Barter with yourself

Category: Experiments

I’ve started to experiment with a motivational strategy that I adapted from a combination of existing ideas. Let me explain the mechanics.

First, form two lists, the desires and the costs.

Desires

Fill the desires list with those unconstructive, distracting, unhealthy, or otherwise not entirely beneficial set of behaviors that you nevertheless indulge in. This may include behaviors that you genuinely wish to eradicate, or those you still find acceptable but wish to have greater control over.

The list may include coffee, alcohol, smoking, specific foods you abuse, social media checked, televised media, video games, etc. Be as specific as need be for those time and quantity-sensitive behaviors. Maybe you wish to emphasize the second daily cup of coffee and beyond, if that’s your source of addiction. Maybe you wish to limit the wine or be accountable for even the small and technically acceptable quantity consumed.

Be honest with yourself in terms of what behaviors or non-constructive habits you wish to be accountable for. Remember, while the specific habit or behavior may not carry an inherent consequence, if not tamed, you become psychologically attached, an idea you may not enjoy.

Costs

Fill the costs list with behaviors you will barter in consequence for carrying out one of the desires. The list is not a form of punishment for succumbing to bad habits. Rather, the list should contain behaviors otherwise beneficial to your life, parts of larger milestones, or simply habits for a healthier life. The list should contain the items which you wish to carry out but struggle for one reason or another. It should not reflect healthy activities that you already have no problem attending to, since this would defy the purpose.

Items that might populate the list include writing X amount of words in a journal or specific medium, meditation for X minutes, exercise or one set of push-ups even, language practice, a walk outside, a call to an old contact, cleaning of a room, practicing a public speech, etc.

Insure the behaviors are concrete and ideally comparable to the desires list in time/energy consumption. For this scheme to function, it would be unreasonable to require an hour worth to compensate for 5 minutes of ‘vice’. Now if you require the writing of 300 words in exchange for smoking a cigarette, and the task carries you to produce 1000, then all the better. After all, writing is presumed to be one of your goals.

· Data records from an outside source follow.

Relaxed structures: Cr2InS4

In Cr2InS4, one Cr atom in 8 was replaced by V or Cu. All runs used one cell of 28 atoms, in which the atoms and the lattice relaxed.

Cr2InS4 (I41/amd), spin-polarized, relaxed in r2SCAN:
{"group": "I4_1/amd", "origin": 2, "cell": {"a": 7.343, "c": 10.383}, "sites": [["Cr", "8c", 0, 0, 0], ["In", "4b", 0, 0.25, 0.375], ["S", "16h", 0, 0.0285, 0.7642]]}

V substituting for Cr in Cr2InS4 (I41/amd), 1 in 8, spin-polarized, relaxed in r2SCAN:
{"group": "P2/m", "cell": {"a": 7.359, "b": 7.34, "c": 10.353, "beta": 90.17}, "sites": [["Cr", "1b", 0, 0.5, 0], ["Cr", "1e", 0.5, 0.5, 0], ["Cr", "1g", 0.5, 0, 0.5], ["Cr", "4o", 0.2509, 0.2502, 0.2496], ["In", "2m", 0.2487, 0, 0.8744], ["In", "2n", 0.25, 0.5, 0.6242], ["S", "2m", 0.0323, 0, 0.2606], ["S", "2m", 0.4726, 0, 0.2635], ["S", "2n", 0.0284, 0.5, 0.2366], ["S", "2n", 0.4727, 0.5, 0.2345], ["S", "4o", 0.2506, 0.2793, 0.0135], ["S", "4o", 0.254, 0.2233, 0.4848], ["V", "1c", 0, 0, 0.5]]}

V substituting for Cr in Cr2InS4 (I41/amd), 1 in 8, spin-polarized, relaxed in PBEsol:
{"group": "P2/m", "cell": {"a": 7.23, "b": 7.213, "c": 10.203, "beta": 90.25}, "sites": [["Cr", "1b", 0, 0.5, 0], ["Cr", "1e", 0.5, 0.5, 0], ["Cr", "1g", 0.5, 0, 0.5], ["Cr", "4o", 0.2515, 0.2509, 0.249], ["In", "2m", 0.2495, 0, 0.8742], ["In", "2n", 0.2489, 0.5, 0.6243], ["S", "2m", 0.0363, 0, 0.2633], ["S", "2m", 0.4679, 0, 0.2659], ["S", "2n", 0.0336, 0.5, 0.2333], ["S", "2n", 0.4688, 0.5, 0.2325], ["S", "4o", 0.2506, 0.2838, 0.0154], ["S", "4o", 0.253, 0.219, 0.4821], ["V", "1c", 0, 0, 0.5]]}

Cu substituting for Cr in Cr2InS4 (I41/amd), 1 in 8, spin-polarized, relaxed in r2SCAN:
{"group": "P2/m", "cell": {"a": 7.305, "b": 7.353, "c": 10.277, "beta": 90.49}, "sites": [["Cr", "1d", 0.5, 0, 0], ["Cr", "1f", 0, 0.5, 0.5], ["Cr", "1h", 0.5, 0.5, 0.5], ["Cr", "4o", 0.2491, 0.2505, 0.2492], ["Cu", "1a", 0, 0, 0], ["In", "2m", 0.2425, 0, 0.6234], ["In", "2n", 0.2606, 0.5, 0.8843], ["S", "2m", 0.0331, 0, 0.2411], ["S", "2m", 0.4729, 0, 0.238], ["S", "2n", 0.0228, 0.5, 0.2608], ["S", "2n", 0.4698, 0.5, 0.2648], ["S", "4o", 0.2513, 0.2809, 0.4857], ["S", "4o", 0.2529, 0.2201, 0.0148]]}

Cu substituting for Cr in Cr2InS4 (I41/amd), 1 in 8, spin-polarized, relaxed in PBEsol:
{"group": "P2/m", "cell": {"a": 7.176, "b": 7.218, "c": 10.169, "beta": 90.28}, "sites": [["Cr", "1d", 0.5, 0, 0], ["Cr", "1f", 0, 0.5, 0.5], ["Cr", "1h", 0.5, 0.5, 0.5], ["Cr", "4o", 0.2512, 0.2507, 0.2506], ["Cu", "1a", 0, 0, 0], ["In", "2m", 0.2415, 0, 0.6231], ["In", "2n", 0.2586, 0.5, 0.8843], ["S", "2m", 0.038, 0, 0.2387], ["S", "2m", 0.4709, 0, 0.2356], ["S", "2n", 0.0287, 0.5, 0.264], ["S", "2n", 0.4681, 0.5, 0.2673], ["S", "4o", 0.2509, 0.2842, 0.4838], ["S", "4o", 0.253, 0.2167, 0.019]]}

Barter across the two lists

Set up a bartering desire-cost system in a way that works for you. In the simplest implementation, you enforce yourself to execute any cost-related behavior of your choice in exchange for any desire-list behavior you succumb to. You may require a certain sequence to the two behaviors, or leave it arbitrary. Or it may depend on the specific pair of behaviors. If preferred, you may view it as an action/reward chain, such as only for performing a challenging task are you rewarded with one of your vices. Be honest with yourself.

Variations

You may wish to vary or impose further restrictions on the system.

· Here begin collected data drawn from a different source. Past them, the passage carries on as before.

Relaxed structures: Ag2Zn8Ga

Films of Ag2Zn8Ga with (001) faces were cut to different thicknesses. Each has the bulk's composition, and bare surfaces. Indices refer to the conventional cell of the ordered crystal (C2/m). The in-plane lattice was held at the bulk's, and all atoms relaxed.

Ag2Zn8Ga (C2/m), relaxed in PBEsol:
{"group": "C2/m", "cell": {"a": 13.659, "b": 3.781, "c": 6.472, "beta": 101.22}, "sites": [["Ag", "4i", 0.2253, 0.5, 0.6508], ["Ga", "2a", 0, 0, 0], ["Zn", "4i", 0.0403, 0.5, 0.7254], ["Zn", "4i", 0.0907, 0, 0.4661], ["Zn", "4i", 0.1379, 0.5, 0.1973], ["Zn", "4i", 0.1806, 0, 0.9209]]}

Ag2Zn8Ga (C2/m), relaxed in r2SCAN+rVV10:
{"group": "C2/m", "cell": {"a": 13.682, "b": 3.778, "c": 6.467, "beta": 101.53}, "sites": [["Ag", "4i", 0.2251, 0.5, 0.65], ["Ga", "2a", 0, 0, 0], ["Zn", "4i", 0.0399, 0.5, 0.7247], ["Zn", "4i", 0.09, 0, 0.4627], ["Zn", "4i", 0.1374, 0.5, 0.193], ["Zn", "4i", 0.1799, 0, 0.9187]]}

The (001) surface of Ag2Zn8Ga (C2/m), 6.3 Å film, relaxed in r2SCAN:
11
Lattice="7.1146 -0.0005 0 -1.0125 3.6586 0 0 0 18.9177" pbc="T T F"
Zn 1.868 0.517 6.802
Ag 4.411 1.221 7.304
Zn -0.158 1.926 7.608
Zn 2.358 2.622 8.245
Zn 4.95 3.339 8.722
Ga 1.22 0.338 9.459
Zn 3.593 0.994 10.196
Zn 6.185 1.711 10.672
Zn 1.586 2.408 11.31
Ag 4.132 3.113 11.614
Zn 0.572 0.158 12.116

The (001) surface of Ag2Zn8Ga (C2/m), 6.3 Å film, relaxed in PBEsol:
11
Lattice="7.0865 -0.0001 0 -1.0082 3.6433 0 0 0 18.9177" pbc="T T F"
Zn 1.855 0.513 6.799
Ag 4.375 1.211 7.35
Zn -0.178 1.912 7.605
Zn 2.331 2.606 8.256
Zn 4.921 3.323 8.751
Ga 1.216 0.336 9.459
Zn 3.588 0.993 10.167
Zn 6.179 1.71 10.661
Zn 1.601 2.404 11.312
Ag 4.134 3.105 11.567
Zn 0.576 0.16 12.118

The (001) surface of Ag2Zn8Ga (C2/m), 6.3 Å film, relaxed in r2SCAN+rVV10:
11
Lattice="7.0975 0.0038 0 -1.0078 3.6418 0 0 0 18.9177" pbc="T T F"
Zn 1.859 0.514 6.811
Ag 4.398 1.217 7.314
Zn -0.163 1.915 7.63
Zn 2.349 2.61 8.255
Zn 4.928 3.324 8.744
Ga 1.218 0.337 9.459
Zn 3.596 0.995 10.173
Zn 6.176 1.709 10.663
Zn 1.59 2.4 11.288
Ag 4.127 3.102 11.604
Zn 0.576 0.159 12.107

The (001) surface of Ag2Zn8Ga (C2/m), 12.7 Å film, relaxed in r2SCAN:
22
Lattice="7.1146 -0.0005 0 -1.0125 3.6586 0 0 0 25.2656" pbc="T T F"
Zn 1.758 0.486 6.744
Ag 4.347 1.203 7.239
Zn -0.24 1.903 7.602
Zn 2.265 2.596 8.153
Zn 4.873 3.318 8.756
Ga 1.187 0.328 9.559
Zn 3.669 1.015 9.988
Zn 6.206 1.717 10.606
Zn 1.552 2.399 11.246
Ag 4.102 3.104 11.677
Zn 0.587 0.162 12.347
Zn 3.074 0.851 12.919
Ag 5.661 1.567 13.589
Zn 1.097 2.273 14.02
Zn 3.557 2.954 14.66
Zn 6.094 3.656 15.278
Ga 2.474 0.685 15.707
Zn 4.891 1.353 16.509
Zn 0.383 2.075 17.113
Zn 2.888 2.769 17.663
Ag 5.416 3.468 18.027
Zn 1.903 0.527 18.522

The (001) surface of Ag2Zn8Ga (C2/m), 12.7 Å film, relaxed in PBEsol:
22
Lattice="7.0865 -0.0001 0 -1.0082 3.6433 0 0 0 25.2656" pbc="T T F"
Zn 1.748 0.484 6.755
Ag 4.305 1.191 7.316
Zn -0.264 1.888 7.594
Zn 2.231 2.579 8.199
Zn 4.848 3.303 8.804
Ga 1.175 0.325 9.561
Zn 3.653 1.011 10.015
Zn 6.18 1.71 10.641
Zn 1.549 2.39 11.245
Ag 4.087 3.092 11.688
Zn 0.583 0.161 12.36
Zn 3.064 0.848 12.906
Ag 5.638 1.56 13.578
Zn 1.089 2.263 14.02
Zn 3.545 2.942 14.625
Zn 6.072 3.641 15.251
Ga 2.471 0.684 15.704
Zn 4.877 1.35 16.462
Zn 0.407 2.074 17.066
Zn 2.902 2.764 17.671
Ag 5.42 3.461 17.949
Zn 1.899 0.526 18.511

The (001) surface of Ag2Zn8Ga (C2/m), 12.7 Å film, relaxed in r2SCAN+rVV10:
22
Lattice="7.0975 0.0038 0 -1.0078 3.6418 0 0 0 25.2656" pbc="T T F"
Zn 1.743 0.482 6.782
Ag 4.327 1.198 7.282
Zn -0.248 1.892 7.658
Zn 2.252 2.583 8.197
Zn 4.849 3.302 8.805
Ga 1.179 0.326 9.579
Zn 3.653 1.011 10.013
Zn 6.19 1.713 10.627
Zn 1.548 2.389 11.255
Ag 4.092 3.093 11.688
Zn 0.586 0.162 12.352
Zn 3.067 0.849 12.914
Ag 5.651 1.564 13.578
Zn 1.097 2.264 14.01
Zn 3.553 2.943 14.639
Zn 0 0 15.253
Ga 2.474 0.685 15.687
Zn 4.894 1.354 16.461
Zn 0.393 2.069 17.069
Zn 2.893 2.761 17.608
Ag 5.415 3.459 17.983
Zn 1.91 0.529 18.484

The (001) surface of Ag2Zn8Ga (C2/m), 19.0 Å film, relaxed in r2SCAN:
33
Lattice="7.1146 -0.0005 0 -1.0125 3.6586 0 0 0 31.6136" pbc="T T F"
Zn 1.788 0.495 6.836
Ag 4.39 1.215 7.25
Zn -0.213 1.911 7.709
Zn 2.316 2.61 8.158
Zn 4.883 3.321 8.786
Ga 1.191 0.33 9.611
Zn 3.672 1.016 10.002
Zn 6.207 1.718 10.626
Zn 1.559 2.401 11.274
Ag 4.11 3.107 11.651
Zn 0.579 0.16 12.387
Zn 3.071 0.85 12.91
Ag 5.646 1.562 13.563
Zn 1.07 2.266 14.071
Zn 3.523 2.944 14.629
Zn 6.053 3.644 15.297
Ga 2.441 0.675 15.807
Zn 4.931 1.365 16.317
Zn 0.346 2.065 16.984
Zn 2.798 2.744 17.543
Ag 5.338 3.446 18.051
Zn 1.811 0.501 18.703
Zn 4.302 1.191 19.226
Ag -0.241 1.903 19.962
Zn 2.31 2.609 20.339
Zn 4.776 3.291 20.987
Zn 1.21 0.335 21.612
Ga 3.69 1.021 22.003
Zn 6.1 1.688 22.828
Zn 1.553 2.399 23.455
Zn 4.082 3.099 23.905
Ag 0.492 0.136 24.364
Zn 3.093 0.856 24.778

The (001) surface of Ag2Zn8Ga (C2/m), 19.0 Å film, relaxed in PBEsol:
33
Lattice="7.0865 -0.0001 0 -1.0082 3.6433 0 0 0 31.6136" pbc="T T F"
Zn 1.786 0.494 6.862
Ag 4.353 1.205 7.341
Zn -0.232 1.897 7.715
Zn 2.285 2.593 8.235
Zn 4.861 3.306 8.849
Ga 1.183 0.327 9.63
Zn 3.662 1.013 10.047
Zn 6.183 1.711 10.683
Zn 1.556 2.392 11.291
Ag 4.097 3.095 11.691
Zn 0.573 0.159 12.419
Zn 3.06 0.847 12.912
Ag 5.622 1.556 13.586
Zn 1.06 2.255 14.084
Zn 3.508 2.932 14.617
Zn 6.027 3.629 15.307
Ga 2.431 0.673 15.807
Zn 4.913 1.36 16.307
Zn 0.346 2.057 16.997
Zn 2.794 2.734 17.53
Ag 5.318 3.433 18.028
Zn 1.802 0.499 18.701
Zn 4.289 1.187 19.195
Ag -0.243 1.894 19.923
Zn 2.297 2.597 20.323
Zn 4.758 3.278 20.931
Zn 1.2 0.332 21.567
Ga 3.679 1.018 21.983
Zn 6.079 1.682 22.764
Zn 1.569 2.395 23.379
Zn 4.086 3.092 23.899
Ag 0.51 0.141 24.273
Zn 3.076 0.851 24.751

The (001) surface of Ag2Zn8Ga (C2/m), 19.0 Å film, relaxed in r2SCAN+rVV10:
33
Lattice="7.0975 0.0038 0 -1.0078 3.6418 0 0 0 31.6136" pbc="T T F"
Zn 1.788 0.495 6.908
Ag 4.38 1.212 7.33
Zn -0.21 1.902 7.789
Zn 2.309 2.599 8.251
Zn 4.872 3.309 8.865
Ga 1.192 0.33 9.666
Zn 3.665 1.014 10.063
Zn 6.194 1.714 10.68
Zn 1.555 2.391 11.322
Ag 4.099 3.095 11.701
Zn 0.576 0.159 12.419
Zn 3.06 0.847 12.944
Ag 5.63 1.558 13.586
Zn 1.064 2.255 14.092
Zn 3.514 2.933 14.651
Zn 6.041 3.632 15.3
Ga 2.435 0.674 15.807
Zn 4.919 1.361 16.314
Zn 0.348 2.057 16.962
Zn 2.799 2.735 17.522
Ag 5.33 3.435 18.028
Zn 1.811 0.501 18.669
Zn 4.294 1.188 19.194
Ag -0.237 1.895 19.912
Zn 2.308 2.599 20.291
Zn 4.767 3.279 20.933
Zn 1.206 0.334 21.551
Ga 3.678 1.018 21.947
Zn 6.088 1.685 22.748
Zn 1.554 2.39 23.362
Zn 4.073 3.087 23.825
Ag 0.49 0.136 24.283
Zn 3.082 0.853 24.705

  1. You can introduce units of measure, such that one unit of the desire list behavior constitutes X units of a specific cost behavior. This makes sense especially in presence of disproportional effort between the two lists.
  2. You may rename the lists to your liking. You could rename desires to vices if you prefer to focus on the more explicitly malignant behaviors. With time, you might eventually reprogram yourself and start to viscerally loathe these items, which may or may not be your intent. Be careful with the naming.
  3. Rather than have full freedom of any cost behavior, which might drive you to always consider the simplest choice, instill certain requirements. For example, for the first one or two desires of the day, require yourself to execute among one or two specific cost behaviors. These might be your priorities. Then only after executing those pre-requisites, you may further choose among a list of electives.
  4. With the system of pre-requisites and electives in place, give yourself further flexibility to circumvent it with the idea of a loan. For example, you might absolutely need that cup of coffee at the very moment, but cannot immediately divert your attention to one of the still unfulfilled pre-requisites. In this case, allow yourself to choose a more viable elective that you can quickly execute (perhaps a set of push-ups). However, you must later in the day execute the original pre-requisite. I actually follow such a system, but again, it only functions if you are honest with yourself.
  5. Randomize. If freely choosing between multiple cost behaviors, pick one randomly from time to time. Create a shuffled list of cards, or leverage a computer. With an interesting list, this should lead to an interesting day.

How effective is this bartering system?

It will depend on you and on the list contents. From my very recent experimentation, I can say that I find some way to cheat on almost a daily basis, but that I also largely respect it, an improvement over my previous state. In observing your dedication to such a system, you also open further insight to the nature of your habits, on how you operate, and on what you’re willing to sacrifice to achieve certain short and long-term goals.